The cottage industry, instead, uses much softer materials for its tooling. Most often, plastic monomers (resins) are used. Nobody can predict how many “shots” a resin tool will withstand: it could be one or one thousand; it is rarely more than that. The injection presses used for such tools work at low pressure, but simple mathematics tells us that even a manual-lever machine can direct over a ton of pressure at the thinnest point of a tool!
“Fin and tailcone: mating this with the fuselage is an extra step probably required by limited tool size”
All of this means that low-pressure kits start off pretty sharp at the early end of the run, get grubby later on, and as the tool threatens to fragment at the end of the run, end up pretty hairy. This is why, in 2002, my Tu-154 had looked very spruce, while the one I got in 2007 looked pretty sad.
Sad or not, the kit’s essential virtues – shape fidelity and superb engraved surface detail – shine through the flash. The stylish box contains 49 plastic parts, 43 photoetched parts, a decal sheet, and clear instructions with a colour-printed decal map.

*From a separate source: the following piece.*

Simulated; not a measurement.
{"material": "P6₃/mmc Pt₂B(0001) on Pm-3m NdCd(110)", "family": "joints between two conductors", "design": {"substrate": "NdCd", "film": "Pt2B", "fit": 1}, "method": "One abrupt interface between two stoichiometric slabs in vacuum, at 0 K, with the film strained to the substrate. Indices are on the axes of each space group's standard setting. Each crystal was relaxed beforehand in r²SCAN+rVV10 in VASP. The learned potential PET-MAD ranked its faces and endings, and with D3 chose the arrangement, and but for magnetic metals and some other magnets set the film's thinning and inner displacements and each slab's far face, which DFT holds as they are. r²SCAN+rVV10 in our DFT code (PAW, 480 eV, dipole correction) relaxed up to 6 Å on each side of the interface, and the same atoms of each slab alone, for up to three pairs of endings. The values are those of the pair with the highest work of separation less the cost of its two cuts, which is the potential's less what the bare slabs gain in DFT.", "check_against_measurements": {"summary": "The works were compared with published values for 30 pairs. The 6 pairs of solid elements, whose values rest on estimated surface energies, were 0.27 J/m² off (root mean square), but the 24 of a metal on a carbide, nitride or boride, mostly measured as liquid drops and then raised by 28% (the median by which the solid metals' calculated surface energies exceed their liquids' measured surface tensions), were 1.3 J/m² too high on average, and their differences hardly beat predicting none (1.15 against 1.26 J/m²). The work functions of 41 faces, nearly all of elements, were 0.31 eV off, and 0.11 eV too low on average. Works between other compounds, and the distance, are unchecked. About a fifth of the library was added after this comparison: most of its magnets, ordered alloys and semimetals, every crystal of over 24 atoms, and those with Pr, Nd or a noble gas.", "properties": {"work of separation": {"bar": "missed, with an error in a change of 1.18 J/m², against a bar of 0.45 and 1.44 for predicting no change", "least_change_taken_as_resolved": "1.45 J/m²"}, "contact potential": {"bar": "missed, with an error in a change of 0.41 eV, against a bar of 0.30 and 0.82 for predicting no change", "least_change_taken_as_resolved": "0.45 eV"}}}, "warnings": ["The 4f electrons of Nd are held in the core, as for a trivalent atom, by pslibrary's PAW files with an added f projector that was set by agreement with VASP.", "Nothing tests how far the two crystals would react in time, or whether this interface could be grown. Other faces, endings or oxygen contents can give very different values."], "substrate": {"formula": "NdCd", "space_group": "Pm-3m", "lattice_lengths_A": [3.823, 3.823, 3.823], "face": "(110)", "cells_in_the_ending": 1, "outer_planes_before_relaxing": "NdCd, NdCd at 2.7 Å", "on_the_relaxed_bare_face": "each element's outermost atom lies at a depth of 0.0 Å for Cd and 0.1 Å for Nd", "bare_work_function_eV": 3.59}, "film": {"formula": "Pt2B", "space_group": "P6_3/mmc", "lattice_lengths_A": [2.923, 2.923, 10.326], "face": "(0001)", "cells_in_the_ending": 1, "outer_planes_before_relaxing": "Pt, B at 1.4 Å, Pt at 2.8 Å", "on_the_relaxed_bare_face": "each element's outermost atom lies at a depth of 0.0 Å for Pt and 1.3 Å for B", "note": "The lattice lengths are the unstrained crystal's, and the bare levels the strained film's.", "bare_work_function_eV": 5.39}, "fit": "11 cells of Pt₂B(0001) on 4 of NdCd(110), with [5-4-10] along [001], in 82.7 Å² and 139 atoms; the film is strained by +4.1% and −2.4% in the plane and −0.7% along its normal", "values": {"work_of_separation_J_per_m2": 3.49, "shortest_distance_across_A": 2.71, "contact_potential_eV": 1.8}, "standard_errors": {}, "definitions": {"work_of_separation_J_per_m2": "The energy to part the interface into two relaxed slabs, with the film still strained.", "shortest_distance_across_A": "The shortest distance between an atom of the substrate and one of the film.", "contact_potential_eV": "The film's work function less the substrate's, on the bare faces that join."}, "search": ["the learned potential PET-MAD, with D3's dispersion, relaxed 32 placings, and has a work of separation of 3.22 J/m² for this one", "NdCd ends, before relaxing and in one cell of its face, in NdCd, NdCd at 2.7 Å", "Pt₂B ends, before relaxing and in one cell of its face, in Pt, B at 1.4 Å, Pt at 2.8 Å", "the potential has no spin, and was given La in place of Nd"], "other_endings": [], "bonding": "shortest distance across 2.71 Å (Pt–Cd, the film's atom first); contacts within 1.17 times their covalent radii and 0.7 Å of both atoms' shortest: Pt–Cd 13.3 per nm² at 2.71–3.18 Å, Pt–Nd 13.3 per nm² at 2.79–3.35 Å", "structure": {"cell_A": [[7.645, 0.0, 0.0], [0.0, 10.812, 0.0], [0.0, 0.0, 40.32]], "symbols": "Nd Cd Nd Cd Nd Cd Nd Cd Nd Cd Nd Cd Nd Cd Nd Cd Nd Cd Nd Cd Nd Cd Nd Cd Nd Cd Nd Cd Nd Cd Nd Cd Nd Cd Nd Cd Nd Cd Nd Cd Pt B Pt Pt B Pt Pt B Pt Pt B Pt Pt B Pt Pt B Pt Pt B Pt Pt B Pt Pt B Pt Pt B Pt Pt B Pt Pt B Pt Pt B Pt Pt B Pt Pt B Pt Pt B Pt Pt B Pt Pt B Pt Pt B Pt Pt B Pt Pt B Pt Pt B Pt Pt B Pt Pt B Pt Pt B Pt Pt B Pt Pt B Pt Pt B Pt Pt B Pt Pt B Pt Pt B Pt Pt B Pt Pt B Pt", "substrate_atoms": 40, "positions_from_the_learned_potential_A": [[7.64, 10.81, 6.77], [1.91, 2.7, 7.07], [7.64, 2.7, 9.78], [1.92, 0.0, 9.46], [0.0, 0.0, 12.49], [1.91, 2.7, 12.49], [0.0, 2.81, 15.36], [1.7, 10.67, 15.21], [0.18, 0.4, 18.05], [2.46, 2.87, 18.19], [7.64, 5.4, 6.77], [1.91, 8.11, 7.07], [7.64, 8.11, 9.78], [1.92, 5.41, 9.46], [0.0, 5.41, 12.49], [1.91, 8.11, 12.49], [7.6, 7.82, 15.26], [2.13, 5.3, 15.26], [0.03, 4.99, 18.05], [1.48, 8.15, 18.13], [3.82, 10.81, 6.77], [5.74, 2.7, 7.07], [3.82, 2.7, 9.78], [5.74, 0.0, 9.46], [3.82, 0.0, 12.49], [5.73, 2.7, 12.49], [3.81, 2.42, 15.25], [5.97, 10.71, 15.29], [3.81, 10.59, 18.06], [5.42, 2.67, 18.16], [3.82, 5.4, 6.77], [5.74, 8.11, 7.07], [3.82, 8.11, 9.78], [5.74, 5.41, 9.46], [3.82, 5.41, 12.49], [5.73, 8.11, 12.49], [3.81, 8.19, 15.33], [5.52, 5.28, 15.22], [3.9, 5.92, 18.01], [6.12, 8.27, 18.17], [6.07, 3.9, 33.55], [4.97, 5.2, 32.23], [6.08, 3.91, 30.79], [5.01, 5.19, 28.44], [6.11, 3.9, 27.06], [5.0, 5.19, 25.69], [6.03, 3.92, 23.33], [4.88, 5.21, 21.96], [5.99, 3.98, 20.55], [0.51, 5.87, 33.55], [7.05, 7.17, 32.23], [0.52, 5.88, 30.79], [7.09, 7.15, 28.44], [0.55, 5.86, 27.06], [7.09, 7.16, 25.69], [0.51, 5.86, 23.39], [7.04, 7.19, 22.02], [0.52, 5.95, 20.65], [3.29, 4.89, 33.55], [2.19, 6.18, 32.23], [3.3, 4.89, 30.79], [2.23, 6.17, 28.44], [3.33, 4.88, 27.06], [2.22, 6.17, 25.69], [3.26, 4.85, 23.34], [2.21, 6.2, 22.03], [3.16, 4.85, 20.56], [7.46, 8.82, 33.55], [6.36, 10.12, 32.23], [7.47, 8.83, 30.79], [6.4, 10.1, 28.44], [7.5, 8.81, 27.06], [6.39, 10.1, 25.69], [7.46, 8.83, 23.32], [6.4, 10.14, 22.0], [7.54, 8.86, 20.54], [2.59, 7.83, 33.55], [1.49, 9.13, 32.23], [2.6, 7.84, 30.79], [1.53, 9.12, 28.44], [2.64, 7.83, 27.06], [1.53, 9.12, 25.69], [2.59, 7.86, 23.35], [1.52, 9.14, 21.97], [2.68, 7.8, 20.58], [5.37, 6.85, 33.55], [4.27, 8.15, 32.23], [5.38, 6.86, 30.79], [4.31, 8.14, 28.44], [5.42, 6.85, 27.06], [4.31, 8.14, 25.69], [5.37, 6.84, 23.34], [4.28, 8.12, 22.02], [5.4, 6.82, 20.55], [6.76, 0.95, 33.55], [5.66, 2.25, 32.23], [6.77, 0.96, 30.79], [5.7, 2.24, 28.44], [6.81, 0.95, 27.06], [5.7, 2.24, 25.69], [6.73, 0.99, 23.36], [5.59, 2.31, 21.98], [6.64, 0.98, 20.6], [1.9, 10.78, 33.55], [0.8, 1.27, 32.23], [1.91, 10.79, 30.79], [0.84, 1.26, 28.44], [1.94, 10.78, 27.06], [0.83, 1.26, 25.69], [1.88, 0.0, 23.32], [0.74, 1.23, 21.95], [1.93, 10.76, 20.56], [4.68, 9.8, 33.55], [3.58, 0.29, 32.23], [4.69, 9.81, 30.79], [3.62, 0.27, 28.44], [4.72, 9.79, 27.06], [3.61, 0.28, 25.69], [4.68, 9.82, 23.34], [3.6, 0.26, 21.94], [4.79, 9.7, 20.59], [1.2, 2.92, 33.55], [0.1, 4.22, 32.23], [1.21, 2.93, 30.79], [0.14, 4.2, 28.44], [1.25, 2.91, 27.06], [0.14, 4.21, 25.69], [1.14, 2.92, 23.33], [0.05, 4.25, 21.95], [1.08, 2.9, 20.58], [3.98, 1.94, 33.55], [2.88, 3.23, 32.23], [3.99, 1.94, 30.79], [2.92, 3.22, 28.44], [4.03, 1.93, 27.06], [2.92, 3.22, 25.69], [3.94, 1.94, 23.32], [2.78, 3.18, 21.96], [3.93, 1.93, 20.55]], "relaxed_positions_A": [[7.64, 10.81, 6.77], [1.91, 2.7, 7.07], [7.64, 2.7, 9.78], [1.92, 0.0, 9.46], [0.0, 0.0, 12.49], [1.91, 2.7, 12.49], [0.02, 2.7, 15.22], [1.99, 10.86, 15.13], [0.11, 0.28, 17.93], [2.4, 2.78, 18.08], [7.64, 5.4, 6.77], [1.91, 8.11, 7.07], [7.64, 8.11, 9.78], [1.92, 5.41, 9.46], [0.0, 5.41, 12.49], [1.91, 8.11, 12.49], [7.64, 8.2, 15.21], [1.85, 5.47, 15.17], [-0.0, 4.96, 17.94], [1.48, 8.1, 18.02], [3.82, 10.81, 6.77], [5.74, 2.7, 7.07], [3.82, 2.7, 9.78], [5.74, 0.0, 9.46], [3.82, 0.0, 12.49], [5.73, 2.7, 12.49], [3.84, 2.81, 15.22], [5.68, 10.86, 15.16], [3.78, 10.6, 17.97], [5.44, 2.61, 18.06], [3.82, 5.4, 6.77], [5.74, 8.11, 7.07], [3.82, 8.11, 9.78], [5.74, 5.41, 9.46], [3.82, 5.41, 12.49], [5.73, 8.11, 12.49], [3.82, 8.1, 15.22], [5.81, 5.46, 15.16], [3.85, 5.85, 17.93], [6.04, 8.2, 18.06], [6.06, 3.91, 33.4], [4.97, 5.21, 32.09], [6.08, 3.92, 30.65], [5.0, 5.2, 28.29], [6.11, 3.91, 26.92], [5.0, 5.2, 25.55], [5.99, 3.92, 23.16], [4.84, 5.2, 21.81], [5.97, 3.98, 20.39], [0.5, 5.88, 33.4], [7.05, 7.18, 32.09], [0.52, 5.89, 30.65], [7.09, 7.16, 28.29], [0.55, 5.87, 26.92], [7.09, 7.17, 25.55], [0.49, 5.85, 23.22], [7.01, 7.17, 21.89], [0.49, 5.98, 20.49], [3.28, 4.9, 33.4], [2.19, 6.19, 32.09], [3.3, 4.9, 30.65], [2.22, 6.18, 28.29], [3.33, 4.89, 26.92], [2.22, 6.18, 25.55], [3.22, 4.81, 23.19], [2.18, 6.17, 21.89], [3.12, 4.78, 20.44], [7.46, 8.83, 33.4], [6.36, 10.13, 32.09], [7.47, 8.84, 30.65], [6.39, 10.11, 28.29], [7.5, 8.82, 26.92], [6.39, 10.11, 25.55], [7.46, 8.82, 23.14], [6.38, 10.13, 21.86], [7.55, 8.85, 20.36], [2.59, 7.84, 33.4], [1.49, 9.14, 32.09], [2.6, 7.85, 30.65], [1.53, 9.13, 28.29], [2.63, 7.84, 26.92], [1.53, 9.13, 25.55], [2.56, 7.85, 23.18], [1.51, 9.12, 21.79], [2.68, 7.76, 20.42], [5.37, 6.86, 33.4], [4.27, 8.16, 32.09], [5.38, 6.87, 30.65], [4.31, 8.15, 28.29], [5.41, 6.86, 26.92], [4.31, 8.15, 25.55], [5.35, 6.82, 23.17], [4.25, 8.1, 21.88], [5.38, 6.79, 20.4], [6.76, 0.96, 33.4], [5.66, 2.26, 32.09], [6.77, 0.97, 30.65], [5.7, 2.25, 28.29], [6.8, 0.96, 26.92], [5.7, 2.25, 25.55], [6.67, 1.0, 23.2], [5.56, 2.3, 21.82], [6.61, 0.96, 20.45], [1.89, 10.79, 33.4], [0.8, 1.28, 32.09], [1.91, 10.8, 30.65], [0.83, 1.27, 28.29], [1.94, 10.79, 26.92], [0.83, 1.27, 25.55], [1.87, -0.0, 23.12], [0.7, 1.23, 21.83], [1.92, 10.74, 20.36], [4.67, 9.81, 33.4], [3.58, 0.3, 32.09], [4.69, 9.82, 30.65], [3.61, 0.28, 28.29], [4.72, 9.8, 26.92], [3.61, 0.29, 25.55], [4.68, 9.79, 23.19], [3.58, 0.22, 21.81], [4.8, 9.65, 20.44], [1.2, 2.93, 33.4], [0.1, 4.23, 32.09], [1.21, 2.94, 30.65], [0.14, 4.22, 28.29], [1.24, 2.92, 26.92], [0.14, 4.22, 25.55], [1.08, 2.92, 23.19], [0.01, 4.26, 21.8], [1.05, 2.87, 20.45], [3.98, 1.95, 33.4], [2.88, 3.25, 32.09], [3.99, 1.96, 30.65], [2.92, 3.23, 28.29], [4.02, 1.94, 26.92], [2.92, 3.23, 25.55], [3.91, 1.92, 23.16], [2.74, 3.15, 21.85], [3.92, 1.89, 20.4]], "largest_force_eV_per_A": 0.047}, "run_times": ["structure search with the learned potential PET-MAD and D3 (139 atoms): 226 s on 16 vCPUs (AMD EPYC).", "r²SCAN+rVV10 relaxation of a slab in our DFT code, 3 runs (40 to 139 atoms): 269 to 1,280 s each on 16 vCPUs (Intel Xeon).", "r²SCAN+rVV10 single point of a slab in our DFT code, 3 runs (40 to 139 atoms): 113 to 711 s each on 16 vCPUs (AMD EPYC, Intel Xeon)."]}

“Centre section, tail: superb engraved detail shows in every part”
There are three gripes I have with the parts breakdown. First, the fuselage tailcone is a separate part and has to be cemented to the fuselage. This may have been done because the tool was size-limited, or to facilitate a planned Tu-154M kit. Whatever the reason, it makes life a bit more difficult than it needs to be. Second, the tailplane (or horizontal stabilizer) is moulded together with the fin/tailplane “bullet and sting,“ and, possibly as a result, the prominent sting looks somewhat anaemic. Third, though we get two centre engine intake lips, there is no intake trunk.

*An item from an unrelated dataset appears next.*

0.0001, 0.5504], ["Ga", 0.166, 0.1663, 0.5505], ["Ga", 0.334, 0.5007, 0.5503], ["Ga", 0.4985, 0.8318, 0.5511], ["Ga", 0.5003, 0.334, 0.5502], ["Ga", 0.6669, 0.6664, 0.55], ["Ga", 0.8314, 0.9993, 0.5506], ["Ga", 0.6668, 0.1672, 0.5507], ["Ga", 0.8334, 0.5002, 0.5501], ["Ga", 0.9999, 0.833, 0.5499], ["Ga", 0.9997, 0.3338, 0.5506], ["N", 0.0, 0.5, 0.5366], ["N", 0.1667, 0.8333, 0.5366], ["N", 0.0, 0.0, 0.5366], ["N", 0.1667, 0.3333, 0.5366], ["N", 0.3333, 0.6667, 0.5366], ["N", 0.3333, 0.1667, 0.5366], ["N", 0.5, 0.5, 0.5366], ["N", 0.6667, 0.8333, 0.5366], ["N", 0.5, 0.0, 0.5366], ["N", 0.6667, 0.3333, 0.5366], ["N", 0.8333, 0.6667, 0.5366], ["N", 0.8333, 0.1667, 0.5366], ["Ga", 0.0, 0.5, 0.4943], ["Ga", 0.1667, 0.8333, 0.4943], ["Ga", 0.0, 0.0, 0.4943], ["Ga", 0.1667, 0.3333, 0.4943], ["Ga", 0.3333, 0.6667, 0.4943], ["Ga", 0.3333, 0.1667, 0.4943], ["Ga", 0.5, 0.5, 0.4943], ["Ga", 0.6667, 0.8333, 0.4943], ["Ga", 0.5, 0.0, 0.4943], ["Ga", 0.6667, 0.3333, 0.4943], ["Ga", 0.8333, 0.6667, 0.4943], ["Ga", 0.8333, 0.1667, 0.4943], ["N", 0.1667, 0.6667, 0.4804], ["N", 0.3333, 1.0, 0.4804], ["N", 0.1667, 0.1667, 0.4804], ["N", 0.3333, 0.5, 0.4804], ["N", 0.5, 0.8333, 0.4804], ["N", 0.5, 0.3333, 0.4804], ["N", 0.6667, 0.6667, 0.4804], ["N", 0.8333, 1.0, 0.4804], ["N", 0.6667, 0.1667, 0.4804], ["N", 0.8333, 0.5, 0.4804], ["N", 0.0, 0.8333, 0.4804], ["N", 1.0, 0.3333, 0.4804], ["Ga", 0.1667, 0.6667, 0.4381], ["Ga", 0.3333, 1.0, 0.4381], ["Ga", 0.1667, 0.1667, 0.4381], ["Ga", 0.3333, 0.5, 0.4381], ["Ga", 0.5, 0.8333, 0.4381], ["Ga", 0.5, 0.3333, 0.4381], ["Ga", 0.6667, 0.6667, 0.4381], ["Ga", 0.8333, 1.0, 0.4381], ["Ga", 0.6667, 0.1667, 0.4381], ["Ga", 0.8333, 0.5, 0.4381], ["Ga", 0.0, 0.8333, 0.4381], ["Ga", 1.0, 0.3333, 0.4381], ["N", 0.0, 0.5, 0.4243], ["N", 0.1667, 0.8333, 0.4243], ["N", 0.0, 0.0, 0.4243], ["N", 0.1667, 0.3333, 0.4243], ["N", 0.3333, 0.6667, 0.4243], ["N", 0.3333, 0.1667, 0.4243], ["N", 0.5, 0.5, 0.4243], ["N", 0.6667, 0.8333, 0.4243], ["N", 0.5, 0.0, 0.4243], ["N", 0.6667, 0.3333, 0.4243], ["N", 0.8333, 0.6667, 0.4243], ["N", 0.8333, 0.1667, 0.4243], ["Ga", 0.0, 0.5, 0.382], ["Ga", 0.1667, 0.8333, 0.382], ["Ga", 0.0, 0.0, 0.382], ["Ga", 0.1667, 0.3333, 0.382], ["Ga", 0.3333, 0.6667, 0.382], ["Ga", 0.3333,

“Wing top: no sink marks are evident at all”
There is plentiful flash throughout and one or two major but localised surface imperfections. There are no sink marks at all, not even on the outer wings. This is particularly surprising as the wings are moulded in a single piece, like those of the Revell 727, and everyone knows that the Revell’s wings have always had big sink marks!
“Wing bottom: the single-piece outer wings are reminiscent of the Revell 727”
Getting the two fuselage halves to mate properly was a chore five years ago, and threatens to be even more of a chore today. You see, the halves are basically divergent from each other. This calls for extra-strong glue, plenty of tight elastic bands – and crossed fingers.
“Small parts: a curate’s egg of good and bad points”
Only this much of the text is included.